→ **Task details**: Of the lines in the data below, write out exactly those from the one holding "γ_surf 1.7 J/m²" through the one holding "According to DFT-PBE, GaSc3N4", both included.

Supplied entries section start

[mBEEF] SrSnP2O8 (space group No. 12): mean electron mass = 0.70 electron masses
[PET-OMAD-S (machine-learned potential)] Mg5ZnS2Te4 (space group No. 156): energy of formation = -0.90 eV per atom
[r²SCAN] lithium niobate-type magnesium titanate, uniaxial strain ε = -1% along [11-20]: static permittivity = 21.6 [measured: unstrained MgTiO3 (R-3): static permittivity 17 (ceramic, at 5 GHz)]
[GGA-PBEsol] BaW2O6 (space group No. 12): volume = 14.9 Å³ per atom
[r²SCAN] YScAg2S4 (space group No. 35): mean electron mass = 1.08 electron masses
[BEEF-vdW] Ba2ZrGeO6 (space group Fm-3m), on the lattice of Ba2ZrSnO6: calculated band gap = 2.46 eV
[HSE12] Sr2PbSnO6 (space group No. 14): calculated band gap = 2.74 eV
[HSE] RbLiZnF6 (space group No. 149), uniaxial [0001] strain of +1.5%, laterally clamped: density of states within about 0.2 eV of the Fermi level = 0.856 states/eV per atom
[r2SCAN+rVV10] MgAs2 (space group No. 98): hole mass (harmonic mean over directions) = 0.317 m_e
[GGA-PBEsol] Na2YBiTe4 (space group No. 10): elastic Debye temperature = 186.4 K
[mBEEF] Ti3Se (space group No. 167): calculated band gap = 0.00 eV
[GGA-PBEsol] TiW (space group P4/nmm): resistivity times mean free path, ρλ (in the basal plane) = 5.103 10⁻¹⁶ Ω m², resistivity times mean free path, ρλ (along c) = 8.367 10⁻¹⁶ Ω m²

Simulation summary

At the PBE+D3(BJ) level, Ti2VS4Se2 (space group P3m1) (biaxially strained by -1% in the (0001) plane) shows a volume of 18 Å³/atom. According to rigid-ion Morse (force field), Sr3ZrTi2O9 (space group Cmmm) has a volume of 13 Å³/atom. According to DFT-PBEsol, anti-Ruddlesden-Popper Ca4Sb2O (space group I4/mmm) (biaxially strained by -0.8% in the (001) plane) has a volume of 25 Å³/atom. In experiments on unstrained Ca4Sb2O (I4/mmm), the volume is 25.53 Å³/atom (diffraction). According to DFT (r2SCAN), HgY (space group Pm-3m) has a volume of 25 Å³/atom. In the lab, HgY (Pm-3m) shows a volume of 24.96 Å³/atom (diffraction). According to PET-MAD-S 1.6 (machine-learned potential), ordered Sn0.4Ge0.6S0.4Te0.6 (space group Cm) (uniaxial strain ∥ [010]: -0.8%) has a volume of 27 Å³/atom. At the DFT-PBEsol level, ordered CsTlBr1.5Cl1.5 (space group Fmm2) shows a volume of 36 Å³/atom. According to DFT-PBE, TaW2Mo3N6 (space group P3m1) has a volume of 12 Å³/atom. At the DFT-PBEsol level, cadmium metastannate (CdSnO3) (space group C2/m) (biaxially strained by +1% in the (010) plane) shows a volume of 14 Å³/atom. According to RPBE, GaAl2Sb3 (space group P3m1) has a volume of 31 Å³/atom. At the DFT-PBEsol level, LiVF4 (space group I41md) (+2.4% biaxial strain in the (100) plane) shows a volume of 11 Å³/atom. At the PBE+D3 level, Mg3Zn4O7 (space group R3m) (R3m configuration, 14% heteroatomic pairs) shows a volume of 12 Å³/atom. At the DFT-PBEsol level, TaVO5 (space group P2_1/m) (uniaxial strain ∥ [100]: -3%) shows a volume of 13 Å³/atom. In experiments on unstrained TaVO5 (Pnma), the volume is 16.19 Å³/atom (diffraction). At the PET-MAD-S 1.6 (machine-learned potential) level, Pd5SiSn (space group R3m) (at 12 GPa) shows a volume of 15 Å³/atom. At the DFT (LDA) level, molybdenum monocarbide (MoC) (space group P3m1) (biaxially strained by +3% in the (0001) plane) shows a volume of 12 Å³/atom. According to SevenNet-l3i5 (machine-learned potential), Bi2RuFeO6 (space group R3) has a volume of 13 Å³/atom. According to DFT-PBE, TiTaSi2 (space group P-6m2) (+1.2% uniaxial strain along [001]) has a volume of 16 Å³/atom.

PBEsol on r2SCAN+rVV10 geometries gives a freestanding Hf0.5Zr0.5O2 membrane with (-111) faces and 6 cation layers, derived from the monoclinic P21/c polymorph (Hf and Zr in alternate planes, bare, doped with 1 Si for Hf per 44 Å² cell, dopants in the outermost cation layer) (remark: not checked against measurements) a Si substitution energy referenced to α-cristobalite (taken up) and monoclinic HfO2 (given off) of 0.922 eV per Si and a change in vacuum-level offset upon doping (face nearer the dopants minus far face) of 0.68 eV.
Computed values

According to HSE06 on r2SCAN geometries, an O atom (bonded to 1 In and 2 Zn; 3.19 Å from the defect) at an O vacancy (charge +2; the missing O was bonded to 2 In and 2 Zn; nearest metals Zn at 2.2 Å, In at 2.4 Å, In at 2.4 Å, Ga at 3.0 Å and Zn at 3.5 Å) in InGaZnO$_4$ (amorphous) (remark: such values missed their lab check; a learned potential made the glass; includes a lasting rearrangement of the glass) has a ¹⁷O quadrupole coupling C_Q (eQV_zz/h) of 6.16 MHz.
Computed values

When zinc telluride [P6$_{4}$22, hexagonal] is calculated with PBEsol, the calculated E$_{g}$ is 0.5 eV. Experiment gives ZnTe (F-43m) a band gap of 2.39 eV (2 K). When Mg3CdO4 [P-43m] is calculated with HSE06, the calculated E$_{g}$ is 3.4 eV. When Ga$_{3}$Fe$_{4}$ [I4/mmm, tetragonal] (lattice fixed to that of Fe$_{4}$Al$_{3}$) is calculated with PBEsol+DMFT, the calculated E$_{g}$ is 0.0 eV. When W$_{3}$VCN$_{3}$ [P3m1, trigonal] is calculated with HSE06, the calculated E$_{g}$ is 0.0 eV. We ran WC+SOC on Al$_{5}$Hf [Cmmm, orthorhombic] (+1% uniaxial deformation along [001]) and found that its calculated E$_{g}$ is 0.0 eV. When rhombohedral Zn2HfSnO6 [R3] is calculated with HLE16, the calculated E$_{g}$ is 3.7 eV. When PtRb$_{2}$Se$_{2}$ [Immm, orthorhombic] ((100) biaxial strain, ε = +3.6%) is calculated with HSE06, the calculated E$_{g}$ is 2.0 eV. When Ni$_{6}$Ge$_{2}$Si [P$\bar{6}$2m, hexagonal] ((0001) biaxial strain, ε = +2%) is calculated with HSE06, the calculated E$_{g}$ is 0.0 eV. We ran rVV10 on GeVTe$_{3}$ [R$\bar{3}$, rhombohedral] and found that its calculated E$_{g}$ is 0.0 eV. When HfLu$_{2}$MgO$_{6}$ [R$\bar{3}$, rhombohedral] is calculated with LDA, the calculated E$_{g}$ is 4.2 eV. We ran LDA (VWN) on AlCdSbTe [R3m, rhombohedral] (lattice fixed to that of ZnAlSbTe) and found that its calculated E$_{g}$ is 1.3 eV. We ran HSE06 on monoclinic Mg3SOSe [Cc] and found that its calculated E$_{g}$ is 2.7 eV. When LiCsTeBr$_{4}$Cl$_{2}$ [C2, monoclinic] is calculated with HSE06, the calculated E$_{g}$ is 3.4 eV. When ZrRb$_{2}$Cl$_{2}$Br$_{4}$ [C2/m, monoclinic] (-2% uniaxial deformation along [010]) is calculated with HSE06, the calculated E$_{g}$ is 4.0 eV. We ran r2SCAN on Sc3ZrN4 [Cmmm] (on the lattice of Sc3TiN4) and found that its calculated E$_{g}$ is 0.0 eV. We ran HSE06 on B2AsP [P3m1] (2 + 2 superlattice) and found that its calculated E$_{g}$ is 1.6 eV. When CuBC4N4 [P-43m] is calculated with HSE06, the calculated E$_{g}$ is 4.8 eV. We ran optB88-vdW on Pt$_{3}$PdCa$_{2}$ [R$\bar{3}$m, rhombohedral] and found that its calculated E$_{g}$ is 0.0 eV. When PbSi$_{4}$C$_{5}$ [Imm2, orthorhombic] is calculated with PBEsol, the calculated E$_{g}$ is 0.7 eV. We ran HISS on Na$_{2}$GeBr$_{2}$Cl$_{2}$ [Cmmm, orthorhombic] and found that its calculated E$_{g}$ is 4.0 eV. When Ga$_{3}$InP$_{3}$As [Amm2, orthorhombic] (+0.5% uniaxial deformation along [001]) is calculated with HSE06, the calculated E$_{g}$ is 1.7 eV. We ran LAK on AlIn$_{2}$Zr [I$\bar{4}$m2, tetragonal] and found that its calculated E$_{g}$ is 0.0 eV. When ZnCoPtZr [I$\bar{4}$m2, tetragonal] is calculated with HSE06, the calculated E$_{g}$ is 0.0 eV. We ran HSE06 on Al$_{2}$Cu$_{3}$Ag$_{2}$ [C2/m, monoclinic] (-1% uniaxial deformation along [001]) and found that its calculated E$_{g}$ is 0.0 eV.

Simulation summary

PBEsol+D3 run on ZnIn2S2Se2 [P1, triclinic], under an applied pressure of 2 GPa finished: mean atomic volume = 22.9 A^3/atom
r2SCAN meta-GGA run on SrAgGe3 [I4mm, tetragonal] finished: mean atomic volume = 22.0 A^3/atom
SG4 run on Sc2RhPd [Fm-3m, cubic] finished: mean atomic volume = 16.9 A^3/atom
WC run on TiPd5 [Cmmm] finished: mean atomic volume = 14.6 A^3/atom
PET-OMat-S (machine-learned potential) run on Y2CoZnC [P4/mmm] finished: mean atomic volume = 18.0 A^3/atom
OFR2 run on Ta4CSb2P [P-3m1, trigonal] finished: mean atomic volume = 17.1 A^3/atom
r²SCAN+SOC run on FrYSe2 [R-3m, rhombohedral], [11-20] axis strained uniaxially by -0.8% finished: mean atomic volume = 33.3 A^3/atom
DFT-LDA run on RbKZnO2 [I4mm] finished: mean atomic volume = 20.2 A^3/atom
GGA-PBEsol run on CaAg2Ge2 [I4/mmm] finished: mean atomic volume = 19.8 A^3/atom [experiment: volume 20.49 Å³/atom (diffraction)]
HSE06 hybrid DFT run on Sc6O [P-31m, trigonal], [0001] axis strained uniaxially by -4.5% finished: mean atomic volume = 20.6 A^3/atom
EAM (force field) run on Zr2PdAl3 [R-3m, rhombohedral] (remark: doubtful: it relaxed to a cell whose proportions differ from the given one's by over 8%) finished: mean atomic volume = 18.3 A^3/atom
MACE-MPA-0 (machine-learned potential) run on TlScF6 [R-3, rhombohedral], under an applied pressure of 10 GPa finished: mean atomic volume = 12.8 A^3/atom
r2SCAN meta-GGA run on AgPtNiZn [I-4m2] finished: mean atomic volume = 14.0 A^3/atom
optB88-vdW run on Au2WS4 [I-42m, tetragonal] finished: mean atomic volume = 24.0 A^3/atom
r2SCAN meta-GGA run on CsGeSbBr6 [P312] finished: mean atomic volume = 41.5 A^3/atom
r²SCAN+rVV10+SOC run on Mg2Zn3S3Se2 [R3m] finished: mean atomic volume = 21.8 A^3/atom
GAM run on Bi2O2Se [I4/mmm] finished: mean atomic volume = 20.2 A^3/atom [experiment: volume 18.49 Å³/atom (diffraction)]
PET-OMat-S (machine-learned potential) run on RhTeS2 [C2/m, monoclinic], biaxial ε_∥ = +1.6%, (001) plane finished: mean atomic volume = 21.9 A^3/atom
r2SCAN meta-GGA run on Zn2SeTe [Pmn21, orthorhombic] finished: mean atomic volume = 25.5 A^3/atom
optB86b-vdW run on CdHg3O4 [Pm, monoclinic], biaxial ε_∥ = -1%, (010) plane finished: mean atomic volume = 15.5 A^3/atom
r2SCAN meta-GGA run on Ba4N2HI [R-3m, rhombohedral] finished: mean atomic volume = 27.9 A^3/atom
EAM (force field) run on D019 titanium trialuminide finished: mean atomic volume = 17.3 A^3/atom
vdW-DF3-opt2 run on Ga5As4Sb [I-4m2] finished: mean atomic volume = 24.4 A^3/atom
SCAN run on NaSrP [F-43m] finished: mean atomic volume = 29.0 A^3/atom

Q: What does rev-vdW-DF2 give for the SiH2F/TiSi2(021) adsorption system (C49 phase, Si outermost layer, axes ordered a < c < b)?
A: The shortest bond from adsorbate Si to surface Si is 2.30 Å, the shortest bond from adsorbate Si to surface Ti is 2.87 Å, the shortest bond from adsorbate H to surface Ti is 1.95 Å, the F-Si bond length within the adsorbate is 1.61 Å and the longest Si-H bond length within the adsorbate is 1.56 Å.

First-principles data

* Fe2 Hf3 Si4(010) surface in C2/m, No. 12, 7.8 Å film: HSEsol (remark: doubtful: it includes the strain energy of another functional's geometry) γ_surf 1.7 J/m²
* Be1 Mg1 Se2(010) surface in Cm, No. 8, 5.8 Å film: HISS (remark: doubtful: it includes the strain energy of another functional's geometry) γ_surf 0.5 J/m²
* NiCu in R-3m, (10-11) surface, 6.4 Å film: PET-OMat-S (machine-learned potential) γ_surf 1.9 J/m²
* Hf2 Rh3 Ti1(110) surface in P4/mmm, No. 123, 8.7 Å film: PBEsol γ_surf 1.9 J/m²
DFT results

According to DFT-PBE, substitutional Se on the Cl site (Se_Cl) in hexagonal CaHCl (P63/mmc, #194) (on 1 of 8 sublattice sites) (remark: doubtful: the moment doesn't fit the electron count, so bands are partly filled on this k-mesh) has a net spin moment of the cell of 0.782 μB and a largest spin moment on one atom of 0.207 μB.
At the PBE0 level, the (100) face of TiO2-II (Pbcn, #60) (d_slab = 6.8 Å) shows an electron affinity of 4.4 eV. Experiment gives TiO2 (phase not stated) an electron affinity of 4.1 eV.
At the DFT (LDA) level, the (11-20) face of rhombohedral CdZn4Te5 (R3m, #160) (d_slab = 8.7 Å) shows an electron affinity of 3.5 eV.
According to DFT-PBE, GaSc3N4 (Pmm2) has a lattice constant a of 3.623 Å, a lattice constant b of 4.514 Å and a lattice constant c of 6.364 Å.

First-principles data

Within PBE, Pt3PdSi4 (Pm) (-2.4% biaxial strain in the (001) plane, other dimensions held) is found to have a density of states within about 0.2 eV of the Fermi energy of 0.238 states/eV per atom and a ⟨σ∥⟩ (tension positive) of -10.15 GPa.

GaP (+2% uniaxial strain along [110]) was studied in PBEsol, where its D_calc equals 4.104 g/cm3, its avg. NN distance rNN equals 2.358 angstrom, its d_min(Ga–first shell) equals 2.358 angstrom, its maximum first-shell Ga–neighbour separation r_max equals 2.373 angstrom and its mean transverse strain ε_trans equals -0.460 %. As measured, unstrained GaP (cubic -43m, F-43m) has a density of 4130 kg/m³.

Within PBE, perovskite-type Mn4C (-1% biaxial strain in the (111) plane) (remark: doubtful) is found to have a density of states within about 0.2 eV of the Fermi energy of 0.775 states/eV per atom, a largest local spin magnetic moment μ_spin of 3.259 μB, an E(ε) − E(0) of 2.684 meV/atom and a ⟨σ∥⟩ (tension positive) of -4.149 GPa.

Pd6AlBBi (P-6) (-3.6% uniaxial strain along [0001], other dimensions held) was studied in PBEsol, where its density of states within about 0.2 eV of the Fermi energy equals 0.315 states/eV per atom, its E(ε) − E(0) equals 15.34 meV/atom and its σ (uniaxial, tension positive) equals -9.582 GPa.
DFT results

* tetragonal SrLaBiTe in P4/mmm, no. 123, temperature: 300: HSE06 hybrid DFT κ$_L$ along c at 300 K (HSE06, phonon BTE) 7.52 W m-1 K-1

Supplied entries section end

→ **Exercise response**:
* Fe2 Hf3 Si4(010) surface in C2/m, No. 12, 7.8 Å film: HSEsol (remark: doubtful: it includes the strain energy of another functional's geometry) γ_surf 1.7 J/m²
* Be1 Mg1 Se2(010) surface in Cm, No. 8, 5.8 Å film: HISS (remark: doubtful: it includes the strain energy of another functional's geometry) γ_surf 0.5 J/m²
* NiCu in R-3m, (10-11) surface, 6.4 Å film: PET-OMat-S (machine-learned potential) γ_surf 1.9 J/m²
* Hf2 Rh3 Ti1(110) surface in P4/mmm, No. 123, 8.7 Å film: PBEsol γ_surf 1.9 J/m²
DFT results

According to DFT-PBE, substitutional Se on the Cl site (Se_Cl) in hexagonal CaHCl (P63/mmc, #194) (on 1 of 8 sublattice sites) (remark: doubtful: the moment doesn't fit the electron count, so bands are partly filled on this k-mesh) has a net spin moment of the cell of 0.782 μB and a largest spin moment on one atom of 0.207 μB.
At the PBE0 level, the (100) face of TiO2-II (Pbcn, #60) (d_slab = 6.8 Å) shows an electron affinity of 4.4 eV. Experiment gives TiO2 (phase not stated) an electron affinity of 4.1 eV.
At the DFT (LDA) level, the (11-20) face of rhombohedral CdZn4Te5 (R3m, #160) (d_slab = 8.7 Å) shows an electron affinity of 3.5 eV.
According to DFT-PBE, GaSc3N4 (Pmm2) has a lattice constant a of 3.623 Å, a lattice constant b of 4.514 Å and a lattice constant c of 6.364 Å.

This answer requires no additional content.